I wanted to like the narrative of this book, when you look at the better parts of it, you can see a genuinely creepy setup which is well layered and shows keen inspiration from the likes of Holes or Stephen King’s It. The mystery behind the camp and the horrific true nature of its intentions is the core element that kept me engaged right up to the end of the book. I just wish that those strong elements were consistent enough to outweigh all the other dribble that bogs this story down. I think the character writing in this story is incredibly poor. I appreciate Gretchen Felker-Martin wanted to write a book inherently about LGBTQIA2S+ and their struggles, but to make that the sole defining personality of these characters robs them of any sense of depth, they’re essentially walking labels and sexualities without much else to them. That to me is the biggest crime of this story, there’s no sense of complexity or personality to these teenagers, Gretchen’s desire to represent a core demographic is diluted when they have nothing else that defines them. So when the story puts these characters in these high-stake situations and asks you as the reader to empathise and suffer right long with them, how can I when there’s nothing remotely relatable to attribute to them?

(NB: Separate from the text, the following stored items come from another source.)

Estimates for ideal, clean interfaces

Nb3Al2C(110)/V3Sb(110) | ML-r2SCAN+rVV10 | work of separation W_sep: 5.4 J m⁻²
VNi3(112)/LaB6(111) | ML-r2SCAN+rVV10 | work of separation W_sep: 3.1 J m⁻²
Ce(001) on Na2O(111) (antifluorite structure) | ML-r2SCAN+rVV10 (remark: this method failed a lab check: a work of adhesion's change between two substrates) | work of separation W_sep: 0.9 J m⁻²
Li3Sb(111)/rhombohedral InSe(0001) | ML-r2SCAN+rVV10 | work of separation W_sep: 0.4 J m⁻²
Bi(01-12)/CaWO4(101) | ML-r2SCAN+rVV10 (remark: this method failed a lab check: work of separation) | work of separation W_sep: 0.3 J m⁻²
NbAs(103)/NiSi2(111) | ML-r2SCAN+rVV10 | work of separation W_sep: 1.5 J m⁻²
YbHg(111)/YZn(111) | ML-r2SCAN+rVV10 | work of separation W_sep: 2.6 J m⁻²
Immm K2PtS2(011) on Pa-3 RuS2(100) | ML-r2SCAN+rVV10 | work of separation W_sep: 0.4 J m⁻²
LaS(100)/HfH2(101) | ML-r2SCAN+rVV10 | work of separation W_sep: 1.1 J m⁻²
Fm-3m Cu(111) on P6/mmm MgB2(0001) | ML-r2SCAN+rVV10 | work of separation W_sep: 4 J m⁻²
Ga(010)/rock salt-type KCl(001) interface | ML-r2SCAN+rVV10 (remark: this method failed a lab check: a work of adhesion's change between two substrates) | work of separation W_sep: 0.3 J m⁻²
Sn(100) on ZnTiO3(0001) (ilmenite structure) | ML-r2SCAN+rVV10 (remark: this method failed a lab check: a work of adhesion's change between two substrates) | work of separation W_sep: 0.6 J m⁻²
TiN(001)/litharge-type PbO(001) interface | ML-r2SCAN+rVV10 (remark: this method failed a lab check: a work of adhesion's change between two substrates) | work of separation W_sep: 0.5 J m⁻²
Ba(110) on LaAlO3(10−14) (rhombohedral perovskite structure) | ML-r2SCAN+rVV10 (remark: this method failed a lab check: a work of adhesion's change between two substrates) | work of separation W_sep: 1 J m⁻²
Cmcm ScGe(111) on Fm-3m DyH2(111) | ML-r2SCAN+rVV10 | work of separation W_sep: 1.5 J m⁻²
RuS2(100)/Ag2ZnSnS4(001) | ML-r2SCAN+rVV10 | work of separation W_sep: 0.8 J m⁻²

Estimates for ideal, clean interfaces

Q: What does ML-r²SCAN+rVV10 give for R-3m Pt2Te3(0001) on Im-3m Nb(111)?
A: The W_sep is 2 J/m2.

Q: What does ML-r²SCAN+rVV10 give for the cubic Rb₂Se (110)/cubic TiNiSn (110) interface?
A: The W_sep is 1.1 J/m2.

Task: estimate the ML-r²SCAN+rVV10 result for the tetragonal Mn₂Au (001)/tetragonal Pr₂O₂Te (101) interface (remark: this method failed a lab check: work of separation).
Answer: W_sep 1.3 J/m2

Q: What does ML-r²SCAN+rVV10 give for the cubic FeNi₃ (111)/bcc Cs (111) interface?
A: The W_sep is 0.9 J/m2.

Q: What does ML-r²SCAN+rVV10 give for the hexagonal WN (101̄2)/tetragonal Ti₄O₅ (100) interface?
A: The W_sep is 3.7 J/m2.

Task: estimate the ML-r²SCAN+rVV10 result for the cubic Ir (100)/cubic SrZrO₃ (110) interface (remark: this method failed a lab check: work of separation).
Answer: W_sep 1.9 J/m2

Task: estimate the ML-r²SCAN+rVV10 result for the tetragonal Ni₂B (101)/tetragonal Mn₂Au (110) interface.
Answer: W_sep 3.3 J/m2

Q: What does ML-r²SCAN+rVV10 give for the hexagonal ZrNi₃ (101̄1)/L12 VRh₃ (100) interface?
A: The W_sep is 5.4 J/m2.

Task: estimate the ML-r²SCAN+rVV10 result for the hexagonal Co (101̄0)/tetragonal Ni₂B (110) interface.
Answer: W_sep 4.4 J/m2

Task: estimate the ML-r²SCAN+rVV10 result for the cubic ScS (100)/tetragonal Cr₅B₃ (001) interface.
Answer: W_sep 3.3 J/m2

Q: What does ML-r²SCAN+rVV10 give for P63mc CdBr2(0001) on F-43m GaN(111)A?
A: The W_sep is 0.9 J/m2.

Task: estimate the ML-r²SCAN+rVV10 result for the hexagonal Ti (101̄1)/monoclinic NbSb₂ (201̄) interface.
Answer: W_sep 3.1 J/m2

Estimated by a model fitted to DFT

{"formula": "antifluorite K2Te(110) on cubic TiNiSn(110)", "xc": "ML-predicted r2SCAN+rVV10", "ideal work of separation [J/m^2]": 0.98}
{"formula": "L12 NbRh3(100) on cubic LiCl(100)", "xc": "ML-predicted r2SCAN+rVV10", "remark": "this method failed a lab check: work of separation", "ideal work of separation [J/m^2]": 0.74}
{"formula": "Al(001) on BeO(10−10) (wurtzite structure)", "xc": "ML-predicted r2SCAN+rVV10", "remark": "this method failed a lab check: a work of adhesion's change between two substrates", "ideal work of separation [J/m^2]": 0.41}
{"formula": "L10 NbIr(101) on tetragonal Ba2SnO4(001)", "xc": "ML-predicted r2SCAN+rVV10", "remark": "this method failed a lab check: work of separation", "ideal work of separation [J/m^2]": 1.37}
{"formula": "bcc Mo(110) on tetragonal YSi2(103)", "xc": "ML-predicted r2SCAN+rVV10", "ideal work of separation [J/m^2]": 3.58}
{"formula": "cubic MgSe(100) on mullite-type Bi2Al4O9(100)", "xc": "ML-predicted r2SCAN+rVV10", "ideal work of separation [J/m^2]": 0.21}
{"formula": "cubic LaH2(111) on cubic V3Ge(100)", "xc": "ML-predicted r2SCAN+rVV10", "ideal work of separation [J/m^2]": 2.22}
{"formula": "WO3(−101) with a Pd(111) overlayer", "xc": "ML-predicted r2SCAN+rVV10", "remark": "this method failed a lab check: a work of adhesion's change between two substrates", "ideal work of separation [J/m^2]": 0.58}
{"formula": "Sc(0001) on Sr-ended SrZrO3(010) (orthorhombic perovskite structure)", "xc": "ML-predicted r2SCAN+rVV10", "remark": "this method failed a lab check: a work of adhesion's change between two substrates", "ideal work of separation [J/m^2]": 1.39}
{"formula": "fcc Pd(111) on tetragonal Pt3Ge(112)", "xc": "ML-predicted r2SCAN+rVV10", "ideal work of separation [J/m^2]": 3.25}
{"formula": "orthorhombic VB(010) on tetragonal CrO2(100)", "xc": "ML-predicted r2SCAN+rVV10", "ideal work of separation [J/m^2]": 3.84}
{"formula": "L10 MnPt(001) on orthorhombic SrSn(111)", "xc": "ML-predicted r2SCAN+rVV10", "ideal work of separation [J/m^2]": 2.14}
{"formula": "CsCl-type TmTl(111) on trigonal Rb2PtC2(11-20)", "xc": "ML-predicted r2SCAN+rVV10", "remark": "this method failed a lab check: work of separation", "ideal work of separation [J/m^2]": 1.41}
{"formula": "Fm-3m TaC(100) on R-3m PtCoO2(11-20)", "xc": "ML-predicted r2SCAN+rVV10", "ideal work of separation [J/m^2]": 2.21}
{"formula": "stannite Cu2CdGeTe4(110) on cubic NbRuSb(110)", "xc": "ML-predicted r2SCAN+rVV10", "ideal work of separation [J/m^2]": 1.6}
{"formula": "cubic RuAl(111) on hcp Os(0001)", "xc": "ML-predicted r2SCAN+rVV10", "ideal work of separation [J/m^2]": 4.84}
Surrogate-model predictions

compound  functional  remark  result
chromium(110)/β-gallia-structured gallium oxide (010) stack  ML-predicted r2SCAN+rVV10  this method failed a lab check: a work of adhesion's change between two substrates  work of separation (WoS) 3.1 J/m2
LaRh(111)/Nb3B4(001) junction  ML-predicted r2SCAN+rVV10  -  work of interfacial separation 3.1 J/m2
yttrium monosilicide (111)/vanadium diboride (10-12) junction  ML-predicted r2SCAN+rVV10  -  work of interfacial separation 2.9 J/m2
palladium silicide (0001)/Nb2AlC(0001) junction  ML-predicted r2SCAN+rVV10  -  work of interfacial separation 4.7 J/m2
monoclinic hafnium oxide (11-1)/titanium trisulfide (001) junction  ML-predicted r2SCAN+rVV10  -  work of interfacial separation 0.3 J/m2
B13C2(0001)/aluminum(111) junction  ML-predicted r2SCAN+rVV10  -  work of interfacial separation 2.9 J/m2
P63/mmc Nd(0001) on F-43m GaP(111)B  ML-predicted r2SCAN+rVV10  this method failed a lab check: work of separation  work of interfacial separation 2.8 J/m2
dimolybdenum carbide (010)/niobium gallium carbide (0001) junction  ML-predicted r2SCAN+rVV10  -  work of interfacial separation 5.1 J/m2
diplatinum silicide (101)/iron(100) junction  ML-predicted r2SCAN+rVV10  -  work of interfacial separation 3.3 J/m2
cobalt digermanide (201)/zinc selenide (110) junction  ML-predicted r2SCAN+rVV10  this method failed a lab check: work of separation  work of interfacial separation 0.7 J/m2
I4/mmm WSi2(001) on P-421m AgYTe2(101)  ML-predicted r2SCAN+rVV10  this method failed a lab check: work of separation  work of interfacial separation 1.2 J/m2
barium hydride chloride (001)/potassium hexachloroplatinate (100) junction  ML-predicted r2SCAN+rVV10  -  work of interfacial separation 0.2 J/m2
Estimated by a model fitted to DFT

1. MgS(100) (Fm3̄m) with an Ir₂Si(010) (Pnma) overlayer: ML-predicted r2SCAN+rVV10 (remark: this method failed a lab check: work of separation) work of separation 0.99 J/m²
2. La₁₀Si₈O₃(101̄0) (P6/mmm) with an Al(111) (Fm3̄m) overlayer: ML-predicted r2SCAN+rVV10 work of separation 1.78 J/m²
3. interface between Cu(111) and MnP-type NiSi(210): ML-predicted r2SCAN+rVV10 (remark: this method has passed no lab check, and failed one on pairs that react) work of separation 3.12 J/m²
4. Pnma Pt2Ge3(100) on R-3m LiRhO2(0001): ML-predicted r2SCAN+rVV10 (remark: this method failed a lab check: work of separation) work of separation 0.8 J/m²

Estimates for ideal, clean interfaces

{"compound": "Cu3Sn(100)/ZrRu(110)", "method": "estimated r2SCAN+rVV10", "work of separation per unit area [J/m^2]": 3.25}
{"compound": "VP(10-10)/V3S(110)", "method": "estimated r2SCAN+rVV10", "work of separation per unit area [J/m^2]": 2.95}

Estimated by a model fitted to DFT

Q: What does estimated DFT-HSE06 give for a defect pair of an In-on-Hf substitution and a S-on-O substitution in o-HfO₂ [Pca2₁, No. 29] (remark: shallow levels aren't counted)?
A: The (7+/5+) CTL above the VBM is 0.58 eV.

Surrogate-model predictions

ML-estimated HSE06 predicts that Li at an interstitial site as a nearest neighbour of the Te-on-O substitution in polar orthorhombic HfO2 (remark: shallow levels aren't counted) has a thermodynamic charge transition level (-1/-3) from the valence band of 5.72 eV.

Surrogate-model predictions

At the ML-predicted r2SCAN+rVV10 level, tetragonal CdZnTe2(100) [zincblende (110)] with an orthorhombic CaBr2(010) overlayer shows an ideal work of separation (W_sep) of 0.64 J/m2.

Estimated by a model fitted to DFT

Task: estimate the surrogate HSE06 result for a B–Al defect pair (B_{Zr}–Al_{Zr}) in monoclinic zirconia in P2_1/c.
Answer: pair binding energy (Al_{Zr}^{0} + B_{Zr}^{+1} → (Al_{Zr}–B_{Zr})^{+1}, > 0 is attractive) 1.44 eV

Estimated by a model fitted to DFT

formula; theory; remark; ideal work of separation [J/m²]
film of rhombohedral Y₂C(10-14) on tetragonal In(110); estimated r²SCAN+rVV10; -; 1.83
I4/m Zr5Te4(100) on Pm-3m HfRu(110); estimated r²SCAN+rVV10; -; 1.68
Cmcm CaAg(010) on Pnma NiSi(111); estimated r²SCAN+rVV10; -; 2.19
film of tetragonal Cu₂ZnSnS₄(001) on hexagonal GaN(11-20); estimated r²SCAN+rVV10; -; 1.48
film of orthorhombic Ru₂Si(010) on orthorhombic ThS₂(100); estimated r²SCAN+rVV10; this method failed a lab check: work of separation; 1.66
I4/mcm V5Si3(100) on Fm-3m AgBr(100); estimated r²SCAN+rVV10; this method failed a lab check: work of separation; 1.92
film of orthorhombic IrSi(011) on monoclinic Te₂O₅(001); estimated r²SCAN+rVV10; this method failed a lab check: work of separation; 1.53
film of monoclinic SrBi₂O₄(100) on cubic KCl(100); estimated r²SCAN+rVV10; -; 0.25
Fm-3m ScSe(100) on Pnma CaTiO3(010); estimated r²SCAN+rVV10; this method failed a lab check: work of separation; 2.08
film of tetragonal TaTe₄(100) on orthorhombic SrCaSi(100); estimated r²SCAN+rVV10; this method failed a lab check: work of separation; 1.55
film of cubic TmMg(110) on rhombohedral RbLuSe₂(0001); estimated r²SCAN+rVV10; this method failed a lab check: work of separation; 0.26
film of hexagonal Hf₅Ge₃(0001) on orthorhombic Ag₃AsS₄(010); estimated r²SCAN+rVV10; this method failed a lab check: work of separation; 3.72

Estimated by a model fitted to DFT

When the N_O–V_O complex in monoclinic hafnium dioxide (P2₁/c) is calculated with ML-predicted HSE06 hybrid DFT (remark: shallow levels aren't counted), the transition level above valence band (0/-1) is 4.38 eV.
We ran surrogate HSE06 hybrid DFT on the In_Hf–Kᵢ complex in monoclinic ordered Hf₀.₅Zr₀.₅O₂ (Pc) (ordered alloy structure) (remark: shallow levels aren't counted) and found that its transition level above valence band (+1/0) is 0.48 eV.
When the Lu_Ga–Nᵢ complex in gallium mononitride is calculated with estimated HSE06 hybrid DFT (remark: shallow levels aren't counted), the transition level below conduction band (+1/0) is 1.53 eV.
When the Mg_Si–Fᵢ complex in 4H-carborundum (P6₃mc) is calculated with surrogate HSE06 hybrid DFT, the binding energy (positive if they attract) (Fermi level at mid-gap) is 0.91 eV.
We ran ML-estimated HSE06 hybrid DFT on the In_Ga–Mo_Ga complex in monoclinic gallia and found that its binding energy (positive if they attract) (In_Ga(0) + Mo_Ga(+3) → In_Ga–Mo_Ga(+3)) is -0.08 eV.
When the Sc_Ca–Sn_Ca complex in cubic calcium difluoride (Fm3̄m) is calculated with ML-estimated HSE06 hybrid DFT (remark: shallow levels aren't counted), the transition level below conduction band (+1/-1) is 1.69 eV.
We ran surrogate HSE06 hybrid DFT on As on In's site next to Si on In's site in zinc-blende InP (F-43m) and found that its binding energy (positive if they attract) (As_In(+2) + Si_In(+1) → As_In–Si_In(+3)) is -0.5 eV.
When the B_Al–Ti_Al complex in θ-aluminium oxide (C2/m) is calculated with estimated HSE06 hybrid DFT, the binding energy (positive if they attract) (B_Al(+1) + Ti_Al(+1) → B_Al–Ti_Al(+2)) is -0.32 eV.
When the Sb_Al–Si_Al complex in aluminium nitride is calculated with ML-predicted HSE06 hybrid DFT (remark: shallow levels aren't counted), the transition level above valence band (+3/+1) is 2.95 eV.
When Ga on Ti's site next to interstitial Ni in rutile TiO2 (P42/mnm) is calculated with ML-estimated HSE06 hybrid DFT (remark: shallow levels aren't counted), the transition level above valence band (+2/+1) is 0.29 eV.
Estimated by a model fitted to DFT

ML-estimated r2SCAN+rVV10 gives the Pd(111)/thortveitite-type Y2Si2O7(111) interface (remark: this method failed a lab check: a work of adhesion's change between two substrates) a work of separation of 0.94 J/m².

Estimates for ideal, clean interfaces

Within estimated r2SCAN+rVV10, TaIr3(100) [Pm-3m] on Ni3N(0001) [P6_322] is found to have a separation work of 5.5 J/m^2.
Pt(111) [Fm-3m] on NiSb(0001) [P6_3/mmc] was studied in estimated r2SCAN+rVV10, where its separation work equals 3.8 J/m^2.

Surrogate-model predictions

| crystal | system | functional | result |
|---|---|---|---|
| polar orthorhombic HfO2 | C_i defect with substitutional Na on the Hf site as its nearest neighbour | ML-estimated HSE06 | energy lowering upon pairing, Na_Hf(-3) + C_i(0) → Na_Hf–C_i(-3) 0.85 eV |
| 4H-SiC | Ge at a site normally held by C immediately neighbouring Sc substituting for C | surrogate HSE06 | binding energy when E_F lies at mid-gap 0.25 eV |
Calculated results with some random noise added

approximate HSE06 predicts that the vacancy-vacancy pair (V_{O}–V_{O}) in baddeleyite-type hafnium oxide has an association energy (V_{O} (q = +2) + V_{O} (q = +2) ⇌ (V_{O}–V_{O}) (q = +4), positive means attraction) of -0.9 eV.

Note: every value here is a machine-learned estimate of the named method's result; none was calculated or measured. Some random noise has been added.

Note on the F-Pd pair (F_i–Pd_i) in diamond-cubic germanium: pairing energy (neutral pair from neutral constituents, positive = bound) with estimated HSE06 is about 1.03 eV.
In estimated HSE06, the complex binding energy (positive if bound) for neutral pair from neutral constituents associated with Sc at a substitutional site complexed with Au at a substitutional site in silicon (Si) is 1.47 eV.
Within estimated HSE06, the E_bind for neutral pair from neutral constituents (isolated defects minus complex) for a C–Cu defect pair (C_{Ge}–Cu_{Ge}) in α-Ge comes to 0.28 eV.
If estimated HSE06 is used for Ge containing oxygen at an interstitial site attached to the In4V cluster, the resulting interstitial detachment energy (cost of moving the added interstitial far from the cluster, all species neutral) is 2.98 eV.
Going by estimated HSE06, the E_bind (neutral defects, > 0 is attractive) for a pair made of a substitutional Mg dopant and the Hf interstitial in diamond-cubic Ge (No. 227) should be 2.3 eV.
When a monovacancy with two Se and two Bi substituted in its first shell in diamond cubic Si (Fd-3m) (remark: all defects neutral) is treated with estimated HSE06, the total binding energy is 9.4 eV.
Going by estimated HSE06, the binding energy (positive if they attract) (between neutral defects) for a nearest-neighbor Ba_Si–S_Ge pair in zinc-blende Si0.5Ge0.5 (chemically ordered alloy) should be 3.1 eV.
Here the full dissociation energy (cost of separating the cluster into a vacancy and individual dopants, all neutral) for the PBiV complex in α-germanium is given by estimated HSE06 as 3.3 eV.
The trapping energy (energy released when the neutral cluster binds one more neutral interstitial) obtained with estimated HSE06 for the complex formed when an extra titanium atom between lattice sites joins a dopant-vacancy complex of composition Sn2V in diamond-cubic Ge (Fd-3m) is 2.2 eV.
[estimated HSE06] The binding energy (positive if they attract) (between neutral defects) for Ag on Ge's site next to interstitial B in diamond-cubic Ge (Fd-3m) is about 2.3 eV.
If estimated HSE06 is used for the In–In complex (InGe–InGe) in zinc-blende Si0.5Ge0.5 (an ordered alloy), the resulting Eb for neutral defects (energy released on pairing) is 0.40 eV.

My biggest gripe with the book however isn’t its narrative but the downright immature tone and overly descriptive writing style. When we first meet these characters, they are clearly under the age of 18, hence why they were taken to a conversion camp against their will. Gretchen’s decision to write these characters and emphasize major sexual encounters and thoughts through them comes off as incredibly perverse in my opinion. I get it, kids of this age probably have these thoughts and have those encounters, but I think it’s clearly overdone in this book to a point it feels genuinely exploitative. These sexual diversions litter the entirety of the story and serve no purpose but to outline the LGBTQIA2S+ nature of the characters, which again just reinforces how shallow they are outside of those definitions. On top of that is just the never-ending tirades the story goes on in it’s attempt to describe sequences. I can handle a lot of descriptive writers as long as there’s a genuine point to their work, but in this books case it just feels like endless padding with no real sense of structure. The only cases where the descriptive writing works is in the horror-themed bits, where the heavy writing helps build an image in your head to transcribe the horror.
Cuckoo had the framework to be a genuinely interesting horror story. It wears its inspirations to other iconic stories like The Thing or Invasion of the Body Snatchers with considerable pride. It makes my infuriation all the worse in this case when all the strong elements of this book are lost in a sea of immaturity from the author. This is a book so heavy-handed in its approach to diverse representation that it literally drowns the remainder of the story out in the process. The end result is a book which ultimately disappointed me beyond measure. If you can struggle through the worst of it, you may find some enjoyment out of the horror elements, but there’s so little of it in my opinion that it’s just not worth the time or effort to read.